Major General Andrew Stewart, Britain’s top commander in Iraq at the time, described American commanders as “war-war” and their British counterparts as “jaw-jaw.” He jabbed, “As the world’s only superpower, they [the US] will not allow their position to be challenged. Negotiation is often a dirty word.”

"Europeans chat to each other, whereas dialogue is alien to the US military,” Tanner added. “Dealing with them corporately is akin to dealing with a group of Martians.”

Granted these breakdowns occurred in 2003 and 2004, under a vastly different administration, and Iraq yielded a trove of counterinsurgency lessons that should theoretically ease the pain in Afghanistan. But
yesterday’s fallout is perfectly applicable today, according to the report’s three conclusions.

The second reads: “Exclusion of UK personnel from information and decision-making for reasons of US ‘NOFORN’ rules militated against successful working, and needed some robust interventions on occasion. While this may be a factor on future missions, it is an issue that needs to be raised at the outset when national contributions are offered.”
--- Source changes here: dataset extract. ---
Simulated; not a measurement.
{"formula": "BaIn2GaGe", "space_group": "Imm2", "property": "relaxed structure and formation energy", "method": {"name": "r²SCAN", "program": "dft", "known_error": "On alloys and other crystals with few anions or none in our tests, it missed measured formation enthalpies by 0.05 eV per atom and volumes by 1.5% on average. Its competing phases and elements may have used any of our builds. Put on one zero, their energies agreed within 0.13 meV per atom in nine of ten, but about one magnetic run in fifty ended in another state."}, "notes": ["A learned potential took the relaxation's first steps, and DFT finished it. No distortion of lower symmetry was looked for, except any that an order of spins or orbitals brings, so the crystal may be unstable against one.", "The hull is built from a list of measured and predicted phases of these elements, in the same method. Most of those were relaxed by a learned potential and then loosely by DFT, which in a few left the potential's cell as it was.", "The states at the Fermi level are averaged over about 0.1 eV.", "A label such as In1 counts that element's sites, in the structure's order.", "Our list of phases has no other structure of this formula, so none was compared."], "values": {"formation_energy_eV_per_atom": -0.418, "energy_above_hull_meV_per_atom": 84, "cohesive_energy_eV_per_atom": 3.13, "band_gap_eV": 0.0, "states_at_fermi_level_per_eV_per_atom": 0.22, "unenhanced_sommerfeld_coefficient_mJ_per_K2_per_mol_of_atoms": 0.53, "density_g_per_cm3": 6.3, "volume_Å3_per_atom": 26.85, "magnetic_order": "none", "dimensions_of_bonding": 3, "is_polar": true, "nearest_neighbours_Å": {"In–Ge": 2.71, "Ga–Ge": 2.83, "Ba–Ga": 3.51}, "neighbours": {"Ba": "4 Ga (2 at 3.51 and 2 at 3.88 Å), 8 In (2 at 3.67, 2 at 3.72 and 4 at 3.78 Å) and 4 Ge at 3.73 Å [1 more Ge at 4.21 Å]", "In1": "1 Ge at 2.71 Å, 2 Ga at 2.84 Å, 2 In at 2.89 Å and 4 Ba at 3.78 Å", "In2": "2 Ge at 2.78 Å, 2 In at 2.89 Å, 4 Ga at 3.50 Å and 4 Ba (2 at 3.67 and 2 at 3.72 Å)", "Ga": "2 Ge at 2.83 Å, 2 In at 2.84 Å and 4 Ba (2 at 3.51 and 2 at 3.88 Å) [4 more In at 3.50 Å]", "Ge": "3 In (1 at 2.71 and 2 at 2.78 Å), 2 Ga at 2.83 Å and 4 Ba at 3.73 Å [1 more Ba at 4.21 Å]"}, "lowest_mixture_of_other_formulas": [{"formula": "BaIn4", "space_group": "I4/mmm", "share_of_atoms": 0.5, "formation_energy_eV_per_atom": -0.513, "structure_is_from": "the Materials Project"}, {"formula": "BaGa2Ge2", "space_group": "Pnma", "share_of_atoms": 0.5, "formation_energy_eV_per_atom": -0.49, "structure_is_by_analogy": true}], "energy_above_that_mixture_meV_per_atom": 84}, "structure": {"cell": {"a": 4.826, "b": 5.07, "c": 10.973}, "sites": [["Ba", "2a", 0, 0, 0], ["In", "2a", 0, 0, 0.3693], ["In", "2b", 0, 0.5, 0.2424], ["Ga", "2b", 0, 0.5, 0.732], ["Ge", "2a", 0, 0, 0.6167]], "relaxed_in": "r²SCAN", "before_relaxation": {"source": "a calculated one from the Alexandria database", "space_group": "Imm2", "cell": {"a": 4.725, "b": 5.217, "c": 11.258}, "sites": [["Ba", "2a", 0, 0, 0], ["In", "2a", 0, 0, 0.3686], ["In", "2b", 0, 0.5, 0.2461], ["Ga", "2b", 0, 0.5, 0.725], ["Ge", "2a", 0, 0, 0.6131]]}}, "notes_on_the_results": {"notes": ["The formation energy is relative to bcc Ba, tetragonal In, α-Ga and diamond Ge.", "No moments survive from a start with parallel spins."]}, "run_times": {"relaxation_and_ground_state": ["The learned potential PET-MAD, first guess at the structure, which DFT may not use (5 atoms): 12 s on 4 vCPUs (Intel Xeon).", "r²SCAN single point, 4 runs (5 atoms): from 10 s (75 k-points, spin-polarised) to 18 s (600 k-points) on 4 vCPUs (AMD EPYC), summing to 57 s.", "r²SCAN relaxation (5 atoms, 288 k-points, 8 steps): 27 s on 4 vCPUs (AMD EPYC).", "r²SCAN relaxation (5 atoms, 600 k-points, 4 steps): 10 s on 16 vCPUs (AMD EPYC).", "r²SCAN single point with band energies (5 atoms, 320 k-points, bands at 258 k-points): 41 s on 4 vCPUs (AMD EPYC).", "Together these used 12 vCPU-minutes."]}}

With NATO contributions worth more than their weight in gold, America cannot afford to speak martian in Afghanistan.

President Obama is expected to unveil his revamped strategy after Thanksgiving break and the American people must expect more troops - up to 40,000. Political pressure allowed him no more room for delay, but a round of NATO meetings in the first week of December provided equal incentive to finish his strategy.

Unfortunately,
just like Bush and Blair’s public friendship concealed a hidden disconnection, fundamental disagreements may lie beneath Obama and Europe’s glow.

For instance, Obama spent three months evading General McChrystal’s total counterinsurgency while NATO adopted a unanimous resolution supporting his plan. Secretary-general Anders Fogh Rasmussen told a NATO meeting last week, “I'm confident it will be a counterinsurgency approach, with substantially more forces.”

Secretary of State Hillary Clinton, as part of the White House’s plan to narrow its goal, recently “assured” the American people that building a modern democracy is off the table.

Meanwhile, British Prime Minister Gordon Brown has called for an international summit to set a time frame for withdrawal. Not wanting to stay a day longer than, Brown expressed hope that coalition forces can begin transferring parts of Afghanistan over to the Afghan National Army in 2010. Both notions were quickly squashed by Defense Secretary Robert Gates.

It’s not as though America and Britain, or the entire ISAF coalition for that matter, aren’t coordinated. Of course they are. Every NATO army is exceeding professional despite the occasional field mistake caused by miscommunication. But the key is maximizing potential and transcending the sum of individual parts, not settling for a patchwork.

As America shifts to another world, the disadvantages in Iraq can be converted into advantages if a new world is created.

In this new world President Obama cuts America’s allies an equal share, meaning he must make Afghanistan about more than America.
Obama doesn’t technically need 5,000 to 7,000 NATO troops on the battlefield, he needs them for perception. The perception that Afghanistan isn’t just “America’s war," so that the Taliban cannot exploit the occupation any further.

So that he’s not going in alone and won’t take all the blame.

After cautioning that the world’s security and freedom is at stake, Obama has gradually retreated into self interest. Afghanistan has degenerated into a US national security issue, but “America’s way” chances disaster. NATO members will deploy troops willingly only if Obama turns Afghanistan into a global issue again.

And doing so would necessitate him bringing NATO into the real decision-making process. So far European states have been given a nominal say, informed more than inquired of, awaiting the White House’s decision like everyone else. Those worried about the fraying alliance must realize an obvious truth - America and NATO need deeper integration at the strategic and tactical level.

If NATO is a necessary component in Afghanistan and a true global force in future wars, America must leave its old world habits in Iraq.